CEA facilities often have unique energy needs, but few jurisdictions have CEA-specific utility rates. According to the CEA efficiency brief, utilities and regulators could design CEA rate structures—particularly for greenhouses—that consider factors like the frequency with which a facility operates at peak demand. Allowing CEA facilities to qualify for lower rates during times of lower demand could improve energy affordability by encouraging CEA operators to shift electricity consumption to periods of lower demand or to institute efficiency measures to reduce electricity use during peaks in demand.
“Controlled environment agriculture enhances food security and nutrition. Growing facilities can be located in urban areas and other places not suitable for traditional agriculture, eliminating food deserts and creating economic development opportunities in communities while protecting against supply chain disruptions,” said Derek Smith, executive director of the Resource Innovation Institute, and a co-author of the briefs. “It is critical to establish energy and water efficiency policies to support controlled environment agriculture, which will require deep engagement between the sector and policymakers.”
Many water efficiency measures for CEA, such as water recirculation technologies, have high capital costs.

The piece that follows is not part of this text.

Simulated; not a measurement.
{"formula": "TaFeRuAl", "space_group": "F-43m", "property": "second-order optical susceptibility", "method": {"name": "r²SCAN perturbation theory to third order, for the electrons at low frequency with the ions held", "program": "The DFT code, with our own scripts for the figures over directions", "known_error": "The error of these figures isn't known, since our tests against measurement counted no such run."}, "notes": ["The response has local fields but no excitons, and keeps r²SCAN's own gap, which is about 0.5 eV on its k-mesh, though a mesh can miss the band edges.", "A direction in square brackets is a lattice vector's.", "The values leave out spin–orbit coupling.", "The remaining notes are on the crystal's structure and ground state.", "r²SCAN puts the magnetic metals Cr, Fe and Co too low in energy beside many of their compounds, so one that has been made can seem unstable, most of all where that element is among its competing phases.", "In an intermetallic compound, boride, carbide or silicide of a transition metal, the gap in r²SCAN can be too wide as well as too narrow."], "caution": "Some of these results are doubtful; see the notes after them.", "values": {"powder_d_pm_per_V": null, "largest_d_with_pump_and_harmonic_polarised_alike_pm_per_V": null}, "structure": {"cell": {"a": 6.023}, "sites": [["Ta", "4a", 0, 0, 0], ["Fe", "4c", 0.25, 0.25, 0.25], ["Ru", "4d", 0.75, 0.75, 0.75], ["Al", "4b", 0.5, 0.5, 0.5]], "relaxed_in": "r²SCAN", "starting_structure": "a calculated one from the Open Quantum Materials Database"}, "ground_state": {"method": "r²SCAN", "program": "dft", "energy_above_hull_meV_per_atom": 31, "magnetic_order": "none"}, "notes_on_the_results": {"notes": ["This run failed a check, so its figures are only in these notes, as calculated, and aren't given as values. In r²SCAN the least direct gap is only 0.68 eV, under our limit of 0.7 eV, below which a response of third order depends strongly on the gap, and may not be converged.", "d = χ⁽²⁾/2 in pm/V, with x, y and z along a, b and c: d₁₄ = +1.26, and symmetry gives the rest.", "Kurtz and Perry's root mean square over orientations, as for a powder, is 1.07 pm/V. With the pump and its harmonic polarised alike, d reaches 1.46 pm/V, along [111].", "The electrons' refractive index at low frequency is 5.284. Miller's ratio, the powder's d over the cube of the mean susceptibility of 26.9, is 0.000 pm/V. The run bounds its own numerical error at 0.01 pm/V in an entry of d."]}, "run_times": {"this_property": ["r²SCAN DFPT Raman tensors and χ⁽²⁾ with their ground state (4 atoms, 6×6×6 k-mesh, 13×13×13 k-mesh for the density and further k-points of its own for the field's response): 1.8 min on 16 vCPUs (AMD EPYC)."]}}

Allowing CEA facilities to be eligible for state water quality financing programs and enacting federal or state investment tax credits to offset the capital costs of CEA water efficiency technologies could help CEA operators reduce water use.

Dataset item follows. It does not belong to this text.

saturation is unsure, and a real face may go on reacting."}, {"member": "Rh(Me-amd)(CO)2", "note": "The precursor's carbon has no sink in the model's main runs, so any that stays shuts the face, and limits the growth by assumption. A lack of deposition by the precursor alone, or a window's upper end, is therefore no sign that it's stable. In the other limit, if its carbon can also become graphite with no barrier, which may be too easy, the precursor alone first goes on depositing at 275 °C in rev-vdW-DF2. Only bare C atoms and chains become graphite, so any other fragments can jam the face, and delay that by over 100 K.", "rev-vdW-DF2": 548.0, "r²SCAN+rVV10": 573.0, "optB88-vdW": 548.0, "RPBE": 373.0}, {"member": "Rh(acac)(CO)2", "note": "No temperature can be given in RPBE. The precursor's carbon has no sink in the model's main runs, so any that stays shuts the face, and limits the growth by assumption. A lack of deposition by the precursor alone, or a window's upper end, is therefore no sign that it's stable. In the other limit, if its carbon can also become graphite with no barrier, which may be too easy, the precursor alone first goes on depositing at 125 °C in rev-vdW-DF2. Only bare C atoms and chains become graphite, so any other fragments can jam the face, and delay that by over 100 K. Near or below the simulated amounts of CHC*, DFT's layers rebuild the face or react, so their saturation is unsure, and a real face may go on reacting.", "rev-vdW-DF2": 523.0, "r²SCAN+rVV10": 548.0, "optB88-vdW": 498.0}, {"member": "Rh(acac)(cod)", "note": "No temperature can be given in rev-vdW-DF2, r²SCAN+rVV10, optB88-vdW and RPBE.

Energy needs of CEA facilities differ significantly from most commercial buildings because of factors like electric loads from lighting used for plant growth, dehumidification requirements, and unique HVAC needs. The research found that some energy codes address the unique needs of the CEA sector, with initial steps focused on cannabis growing facilities, but more recently expanding to cover other CEA facilities as well. With crops like lettuce, tomatoes, cucumbers, strawberries, and flowers increasingly grown in CEA facilities, building energy codes should consider energy needs that may vary across a wide range of crops. As the sector grows, adding CEA-specific provisions to model energy codes that are adopted by states and localities could provide clarity and avoid a patchwork of provisions across the country.

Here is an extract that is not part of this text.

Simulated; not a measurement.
{"material": "amorphous Sc₀.₅Tb₀.₅O₁.₀₉N₀.₂₇ on InP", "family": "amorphous insulators on silicon, germanium and other cubic channels", "design": {"channel": "InP", "host": "Tb", "guest": "Sc", "share": 0.5, "nitrogen": 0.2}, "what": "one periodic stack of amorphous Sc₀.₅Tb₀.₅O₁.₀₉N₀.₂₇ and InP(001), with two interfaces", "formula": "In48Sc30Tb30N18O75P40", "method": "A stack is periodic, with two abrupt interfaces on InP(001), and has no native oxide, interlayer, hydrogen or fixed charge. Both of the channel's faces end in In. The insulator has just enough extra anions to take the electrons of the faces' cut bonds. The insulator was melted and quenched between the faces by the learned potential PET-MAD, with every mass set to 25 u, under restraints that keep the channel whole, its back bonds free of anions, the anions apart and the film unpolarised. Then r²SCAN relaxed it for up to about eight steps at one k-point, with the channel's inner planes held, and lined up the two sides by the potentials at their atoms. The insulator's edges are medians over 6 cells of the glass alone, which PET-MAD quenched and r²SCAN relaxed. They are from PBE0 with 1/ε∞ of exact exchange, in one snapshot of PET-MAD's zero-point and 300 K vibrations. The channel's edges are HSE06's at r²SCAN's lattice, with the valence edge raised as spin–orbit coupling raises r²SCAN's. The code is our DFT code, but for the channel's lattice and spin–orbit shift and the glass's ε∞, which are VASP's.", "check_against_measurements": {"summary": "This method failed its check, against internal photoemission from one group on 12 channels and photoemission from seven groups on silicon. Between channels, a change in the insulator's conduction edge over the channel's valence edge was 0.68 eV off (root mean square), where 0.5 was allowed and predicting no change gives 0.70. A change of insulator was 0.69 eV off for electrons, against 0.64, and 0.87 for holes, against 0.92. Without silica, both were about twice as far off as predicting no change. Against internal photoemission, the conduction edges of insulators other than silica lay 0.5 eV too low on silicon, on average, and 0.5 eV too high on germanium. Barriers for holes were 0.7 eV too high on average, and Al₂O₃'s and HfO₂'s on silicon 0.9 to 2.3 eV too high. Nine of the alloy channels weren't compared, SiGe among them. The channel's gap, which the barrier for electrons subtracts, is unchecked, as are the density, the permittivity and the bonds.", "properties": {}}, "known_limit": "Where our DFT code holds a lanthanide's 4f shell in the core, it uses pslibrary's PAW files with an added f projector. That projector was set by agreement with VASP, so a repeat in VASP isn't wholly independent.", "caveats": ["The potential feels no long-range field, and it sets where the ions near the interface end up, and so the interface's dipole.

The codes and standards brief also recommends more engagement between the CEA sector, other building code stakeholders, and policymakers to help advance building codes that accommodate the unique needs of the CEA sector.
CEA facilities often lack resources to collect benchmarking data on energy and water use, which they need to be able to implement energy and water efficiency measures. The efficiency policy brief recommends that policymakers identify additional resources to enable stakeholders to better understand how to improve efficiency in CEA operations.
The U.S. Department of Agriculture awarded a grant to ACEEE and RII to explore how to improve energy and water efficiency in the CEA sector. To inform the two reports, ACEEE and RII convened a series of workshops with CEA growers as well as state energy and agriculture officials to identify CEA resource challenges and to formulate policy solutions.